ORLANDO, FL, August 2011 — Noted GE aviation consultant engineer Todd Rockstroh will be a featured speaker at the Laser Institute of America’s (LIA) inaugural Lasers for Manufacturing Event (LME) in September, detailing how lasers have steadily been asked to perform more intricate aviation production tasks over the past three decades.
Among the topics Rockstroh will address during his 30-minute educational session at LME will be the various applications of lasers in the manufacture of vital components of jet and gas-turbine engines. He will detail research that arose from — and solved — issues in the production and maintenance of jet-engine fans, compressors and combusters.
For example, he will detail the pivotal role high pulse energy lasers had in solving a critical operational issue afflicting the B1 bomber fleet in the 1990s. After intensive collaborative research, GE, the Air Force and Battelle Memorial Institute of Columbus, Ohio, found that laser shock processing (LSP) helped prevent damage to the leading edges of stage one fan blades by producing a deep compressive effect that halted the propagation of cracks. Previously, if a blade had been damaged on a mission, ground crews would have to crawl into each of the plane’s four engines to examine each blade of the stage one fans; the two-to-four-hour inspection could result in the plane being grounded up to three days while a replacement part was sought. LSP has dramatically lengthened the maintenance cycle.
In the 2000s, Rockstroh explains, the aviation industry embraced nanosecond and picosecond lasers when developers used them as part of the process of milling cooling holes in the complex shapes of advanced gas turbine blades. “GE has now installed over a dozen laser milling workstations into our supply chains,” he says.
As he notes in his presentation, the aviation industry adopted lasers in the 1980s as the most cost-effective way to drill shallow-angle holes in cast turbine superalloys. Ruby and Nd:YAG lasers drilled precise holes in seconds. Now, although holes for today’s better-performing engines are more often produced with electro-discharge drilling, lasers are still vital in making multihole aviation components like combustion liners and exhaust ducts. These parts require 10,000 to more than 100,000 holes. “Laser drilling is the only cost-effective means of producing high-volume output,” Rockstroh notes.

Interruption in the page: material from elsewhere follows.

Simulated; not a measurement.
{"formula": "Pd8AuGe2", "space_group": "Immm", "property": "relaxed structure and formation energy", "method": {"name": "r²SCAN", "program": "dft", "known_error": "On alloys and other crystals with few anions or none in our tests, it missed measured formation enthalpies by 0.05 eV per atom and volumes by 1.5% on average. Its competing phases and elements may have used any of our builds. Put on one zero, their energies agreed within 0.13 meV per atom in nine of ten, but about one magnetic run in fifty ended in another state."}, "notes": ["A learned potential took the relaxation's first steps, and DFT finished it. No distortion of lower symmetry was looked for, except any that an order of spins or orbitals brings, so the crystal may be unstable against one.", "The values with spin–orbit coupling rest on a further run, with no atom moved. All the others leave it out.", "The hull is built from a list of measured and predicted phases of these elements, in the same method. Most of those were relaxed by a learned potential and then loosely by DFT, which in a few left the potential's cell as it was.", "In our tests the cohesive energies of 22 transition metals missed by 0.4 eV per atom on average, and a compound carries its elements' errors in proportion.", "The states at the Fermi level are averaged over about 0.1 eV.", "A label such as Pd1 counts that element's sites, in the structure's order.", "The formation energy is relative to fcc Pd (ferromagnetic in r²SCAN, unlike the real metal; the moments lower that metal by about 10 meV per Pd atom), fcc Au and diamond Ge."], "structure": {"cell": {"a": 4.01, "b": 7.007, "c": 12.05}, "sites": [["Pd", "4g", 0, 0.3043, 0], ["Pd", "4i", 0, 0, 0.1525], ["Pd", "8l", 0, 0.2205, 0.337], ["Au", "2b", 0, 0.5, 0.5], ["Ge", "4j", 0.5, 0, 0.3142]], "relaxed_in": "r²SCAN", "before_relaxation": {"source": "a calculated one from the Alexandria database", "space_group": "Immm", "cell": {"a": 4.056, "b": 7.042, "c": 12.194}, "sites": [["Pd", "4g", 0, 0.304, 0], ["Pd", "4i", 0, 0, 0.1522], ["Pd", "8l", 0, 0.2197, 0.3371], ["Au", "2b", 0, 0.5, 0.5], ["Ge", "4j", 0.5, 0, 0.3136]]}}, "values": {"formation_energy_eV_per_atom": -0.317, "energy_above_hull_meV_per_atom": 27, "cohesive_energy_eV_per_atom": 4.32, "band_gap_eV": 0.0, "states_at_fermi_level_per_eV_per_atom": 0.4, "unenhanced_sommerfeld_coefficient_mJ_per_K2_per_mol_of_atoms": 0.95, "density_g_per_cm3": 11.71, "volume_Å3_per_atom": 15.39, "magnetic_order": "none", "formation_energy_with_spin_orbit_eV_per_atom": -0.317, "band_gap_with_spin_orbit_eV": 0.0, "states_at_fermi_level_with_spin_orbit_per_eV_per_atom": 0.41, "dimensions_of_bonding": 3, "is_polar": false, "nearest_neighbours_Å": {"Pd–Ge": 2.55, "Pd–Pd": 2.71, "Pd–Au": 2.72}, "neighbours": {"Pd1": "2 Ge at 2.63 Å, 7 Pd (1 at 2.74, 4 at 2.81 and 2 at 2.82 Å) and 2 Au at 2.93 Å", "Pd2": "8 Pd (2 at 2.71, 4 at 2.81 and 2 at 2.82 Å), 2 Au at 2.72 Å and 2 Ge at 2.80 Å [cuboctahedron]", "Pd3": "3 Ge (2 at 2.55 and 1 at 2.67 Å), 8 Pd at 2.71 to 3.09 Å and 1 Au at 2.77 Å", "Au": "12 Pd (4 at 2.72, 4 at 2.77 and 4 at 2.93 Å) [cuboctahedron]", "Ge": "10 Pd at 2.55 to 2.80 Å"}, "shortest_distances_of_other_pairs_Å": {"Au–Ge": 3.79}, "lowest_mixture_of_other_formulas": [{"formula": "Pd3Ge", "space_group": "Pnma", "share_of_atoms": 0.545, "formation_energy_eV_per_atom": -0.439, "structure_is_by_analogy": true}, {"formula": "Pd5Ge", "space_group": "C2/m", "share_of_atoms": 0.273, "formation_energy_eV_per_atom": -0.31, "structure_is_from": "the Materials Project"}, {"formula": "PdAu", "space_group": "I4_1/amd", "share_of_atoms": 0.182, "formation_energy_eV_per_atom": -0.111, "structure_is_from": "our own calculations"}], "energy_above_that_mixture_meV_per_atom": 27}, "notes_on_the_results": {"notes": ["Another structure of this formula, one from Alexandria in space group C2/m, lies 3 meV per atom below the crystal, which counts as a tie, and has nearly the same volume.", "No lower state came from starting with parallel spins."]}, "run_times": {"relaxation_and_ground_state": ["The learned potential PET-MAD, first guess at the structure, which DFT may not use (11 atoms): 9 s on 4 vCPUs (AMD EPYC).", "r²SCAN single point, 5 runs (11 atoms): from 19 s (48 k-points, spin-polarised) to 38 s (480 k-points) on 4 vCPUs (Intel Xeon), summing to 2.4 min.", "r²SCAN relaxation, 2 runs (11 atoms): 13 s (240 k-points, 5 steps) and 31 s (480 k-points, 4 steps) on 16 vCPUs (Intel Xeon).", "r²SCAN single point with band energies (11 atoms, 300 k-points, bands at 233 k-points): 30 s on 16 vCPUs (Intel Xeon).", "r²SCAN single point with density of states (11 atoms, 135 k-points, 1,080-point k-mesh for the density of states): 16 s on 16 vCPUs (Intel Xeon).", "r²SCAN+SOC single point with density of states (11 atoms, 135 k-points, 1,080-point k-mesh for the density of states): 58 s on 16 vCPUs (Intel Xeon).", "Together these used 50 vCPU-minutes."]}}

He will round out his presentation with a look at direct metal laser deposition of an upcoming gas turbine fuel circuit design. GE will test the additive-manufacturing technique, which uses metal powder, in 2012 with the intent of using it in full-scale production by 2014.
“Additive manufacturing is a huge opportunity for U.S. industries, defense and otherwise,” Rockstroh noted in a recent interview for the Laser Institute of America’s newsletter, LIA TODAY. “The Air Force has got it on their road map to start some larger programs in the ManTech realm.”
LME, to be held in Schaumburg, IL, on Sept. 27-28, is the first event of its kind, designed to feature a hands-on look at laser-manufacturing applications and equipment in a highly interactive setting showcasing the work of cutting-edge laser companies. For more information or to register to attend, visit www.LaserEvent.org.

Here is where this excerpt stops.